Everything Must Go: Types of Bankruptcy Fraud

Everything Must Go: Types of Bankruptcy Fraud

Welcome to the December 2017 edition of our newsletter!  In this issue, we’ll examine issues that arise during bankruptcy, including fraudulent conveyances, and discuss methods for recovering funds lost to bankruptcy fraud.

Here and Gone: Common Types of Bankruptcy Fraud

Bankruptcy fraud is a difficult field simply because the forms it can take are nearly limitless – any transaction undertaken by a business or individual who later seeks bankruptcy protection or reorganization can be susceptible to fraud.  In one prior instance, we helped identify recoverable assets after a family-owned business, having grown for more than 50 years, agreed to be sold, only to have the patriarch siphon its assets to various entities and trusts he created after receiving a sizable down-payment on the ultimately compromised sale.

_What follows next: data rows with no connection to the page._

O -1.445 2.25 19.111
O -5.658 5.132 19.111
O 2.121 4.156 19.214
O -2.092 7.038 19.214
O -3.943 2.72 20.238
O -8.156 5.603 20.238
O -0.377 4.625 20.34
O -4.589 7.508 20.34
W 1.426 4.453 20.827
W -2.787 7.335 20.827
Mg -0.699 1.596 20.927
Mg -4.912 4.478 20.927
O 1.779 6.198 21.114
O -2.434 9.081 21.114
O 1.159 2.448 21.151
O -3.054 5.331 21.151
O -1.257 6.744 21.912
O -5.47 9.626 21.912
O -1.877 2.995 21.95
O -6.09 5.878 21.95
Mg 0.601 7.6 22.136
Mg -3.612 10.482 22.136
W -1.525 4.741 22.238
W -5.737 7.623 22.238
O 0.277 4.57 22.723
O -3.935 7.452 22.723
O -0.369 0.711 22.826
O -4.582 3.593 22.826
O -2.266 5.06 23.823
O -6.479 7.942 23.823
O 1.333 6.938 23.968
O -2.88 9.82 23.968
W -1.088 0.977 24.431
W -5.3 3.859 24.431
Mg 0.984 3.911 24.563
Mg -3.229 6.793 24.563
O -0.784 2.727 24.74
O -4.996 5.609 24.74
O 2.835 4.776 24.823
O -1.378 7.658 24.823
O -3.744 3.271 25.507
O -0.163 5.335 25.534
O -7.957 6.154 25.507
O -4.376 8.217 25.534
Mg -1.945 4.221 25.694
Mg -6.158 7.103 25.694
W 0.209 7.062 25.89
W -4.004 9.944 25.89
O 1.224 2.958 26.423
O -2.989 5.841 26.423
O 1.999 6.827 26.423
O -2.214 9.709 26.423
O -1.257 3.894 27.533
O -5.469 6.776 27.533
O -0.438 7.332 27.497
O -4.651 10.215 27.497
W 0.314 3.234 27.943
W -3.899 6.116 27.943
Mg 2.684 5.957 28.123
Mg -1.529 8.839 28.123
O -0.144 1.656 28.688
O -4.357 4.538 28.688
O 1.257 4.524 28.771
O -2.956 7.406 28.771

The interface (18 Ba, 72 F, 24 Mg, 96 O, 24 W and 18 Zn atoms), relaxed in r2SCAN+rVV10:
252
Lattice="4.2128 5.7647 0 -8.4256 5.7647 0 0 0 57.6" pbc="T T F"
F -6.321 4.337 6.757

Relaxed structures: NbP2

Films of NbP2 with (110) faces were cut to different thicknesses. Each has the bulk's composition, and bare surfaces. The in-plane lattice was held at the bulk's, and all atoms relaxed.

The (110) surface of NbP2 (C2/m), 6.0 Å film, relaxed in r2SCAN (VASP):
12
Lattice="4.7279 0.0038 0 -1.2957 6.7191 0 0 0 18.396" pbc="T T F"
P 3.004 5.748 6.606
Nb 0.505 4.913 7.231
P 3.985 2.743 7.343
P 1.853 2.874 7.865
Nb 0.455 0.72 8.291
P 1.502 6.613 8.82
P -0.72 5.102 9.576
Nb 1.623 4.276 10.105
P 0.225 2.122 10.531
P 2.821 2.257 11.053
Nb 1.573 0.084 11.165
P 2.506 5.971 11.79

The (110) surface of NbP2 (C2/m), 6.0 Å film, relaxed in PBEsol (GPAW):
12
Lattice="4.6989 -0.0003 0 -1.2935 6.6708 0 0 0 18.396" pbc="T T F"
P 2.941 5.632 6.67
Nb 0.51 4.859 7.251
P 3.982 2.712 7.416
P 1.839 2.843 7.943
Nb 0.474 0.68 8.277
P 1.512 6.567 8.824
P -0.745 5.061 9.572
Nb 1.587 4.278 10.119
P 0.221 2.114 10.453
P 2.778 2.245 10.98
Nb 1.551 0.099 11.145
P 2.525 5.997 11.726

The (110) surface of NbP2 (C2/m), 9.0 Å film, relaxed in r2SCAN (VASP):
18
Lattice="4.7279 0.0038 0 -1.2957 6.7191 0 0 0 21.3838" pbc="T T F"
P 2.912 5.716 6.59
Nb 0.461 4.885 7.219
P 3.945 2.742 7.305
P 1.833 2.889 7.939
Nb 0.465 0.703 8.229
P 1.52 6.589 8.793
P -0.745 5.143 9.51
Nb 1.597 4.311 10.184
P 0.239 2.103 10.306
P 2.964 2.319 11.078
Nb 1.605 0.112 11.199
P 2.651 5.998 11.873
P 0.386 4.552 12.59
Nb 2.737 3.72 13.154
P 1.369 1.533 13.445
P 3.986 1.684 14.078
Nb 1.446 6.256 14.165
P -1.006 5.425 14.794

The (110) surface of NbP2 (C2/m), 9.0 Å film, relaxed in PBEsol (GPAW):
18
Lattice="4.6989 -0.0003 0 -1.2935 6.6708 0 0 0 21.3838" pbc="T T F"
P 2.876 5.598 6.669
Nb 0.473 4.828 7.261
P 3.952 2.697 7.364
P 1.826 2.852 8.033
Nb 0.487 0.665 8.253
P 1.534 6.537 8.818
P -0.753 5.074 9.523
Nb 1.582 4.284 10.202
P 0.252 2.092 10.291
P 2.927 2.294 11.093
Nb 1.597 0.103 11.182
P 2.639 5.984 11.861
P 0.351 4.52 12.565
Nb 2.692 3.722 13.131
P 1.353 1.535 13.351
P 3.926 1.69 14.019
Nb 1.412 6.229 14.123
P -0.991 5.46 14.715

The (110) surface of NbP2 (C2/m), 12.0 Å film, relaxed in r2SCAN (VASP):
24
Lattice="4.7279 0.0038 0 -1.2957 6.7191 0 0 0 24.3717" pbc="T T F"
P 2.898 5.714 6.595
P 3.947 2.746 7.245
Nb 0.456 4.88 7.192
P 1.834 2.89 7.935
Nb 0.46 0.709 8.224
P 1.513 6.583 8.766
P -0.752 5.111 9.464
Nb 1.591 4.296 10.176
P 0.208 2.1 10.292
P 2.932 2.307 11.103
Nb 1.604 0.095 11.158
P 2.657 5.994 11.872
P 0.375 4.573 12.5
Nb 2.723 3.753 13.214
P 1.395 1.541 13.268
P 4.119 1.748 14.079
Nb 1.441 6.271 14.196
P -0.945 5.452 14.908
P 1.518 3.984 15.606
Nb 3.867 3.139 16.148
P 2.493 0.957 16.437
P 0.38 1.102 17.126
Nb 2.575 5.687 17.18
P 0.134 4.853 17.777

The (110) surface of NbP2 (C2/m), 12.0 Å film, relaxed in PBEsol (GPAW):
24
Lattice="4.6989 -0.0003 0 -1.2935 6.6708 0 0 0 24.3717" pbc="T T F"
P 2.896 5.589 6.686
Nb 0.492 4.814 7.258
P 3.965 2.69 7.354
P 1.837 2.843 8.052
Nb 0.492 0.657 8.268
P 1.54 6.522 8.824
P -0.745 5.037 9.505
Nb 1.591 4.263 10.216
P 0.243 2.082 10.306
P 2.913 2.278 11.126
Nb 1.605 0.084 11.168
P 2.655 5.97 11.877
P 0.348 4.517 12.495
P 1.384 1.538 13.245
Nb 2.692 3.732 13.203
P 4.054 1.734 14.066
Nb 1.412 6.224 14.155
P -0.951 5.45 14.867
P 1.463 3.965 15.547
Nb 3.805 3.159 16.104
P 2.46 0.973 16.32
P 0.332 1.126 17.018
Nb 2.511 5.673 17.113
P 0.108 4.898 17.686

On other occasions, the fraud occurs simply when an entity’s leadership declares bankruptcy after using remaining assets to pay themselves, or certain vendors but not others.  This leaves unpaid parties to bring adversary proceedings before the bankruptcy court, to argue that when the assets were in the company’s coffers that they, not others, were the proper parties to be paid.  These fraudulent conveyance actions are a more common form of bankruptcy fraud.  One variant on that theme is a “bust out” scheme, where a company buys a large amount of inventory on credit – say, prepaid gift cards – and sells them quickly, only to declare bankruptcy, and often shuttering their entire operation, when the bill from the creditor comes due.

How to Make Your Client More Whole After Bankruptcy Fraud

Recovering assets after a bankruptcy fraud has been committed can be a time consuming endeavor.  In the first example above, numerous companies were created by family members in the months after the sale was announced, before the bankruptcy petition was filed.  In that time, several of those companies were used in fictitious vendor schemes, billing the company for goods or services never received.  In another example from that case, we learned that one principal had diverted substantial sums to subsidize an expensive hobby – and were able to trace those funds when he made a down payment on a transaction with a merchant but failed to pay the balance, leading to litigation – including the person’s bank account set up to fund his hobby, via transfers from his soon-to-be-bankrupt company.  There are often multiple layers to such frauds, and they often include a circle of relatives, friends or other trusted associates.  By establishing a framework of involved parties via public records, a seasoned investigator can then look at various records, either submitted to the bankruptcy court or identified via discovery in an adversary proceeding, to create  time line of events and ideally how a pattern and practice between principals and their associates used to perpetrate a fraud.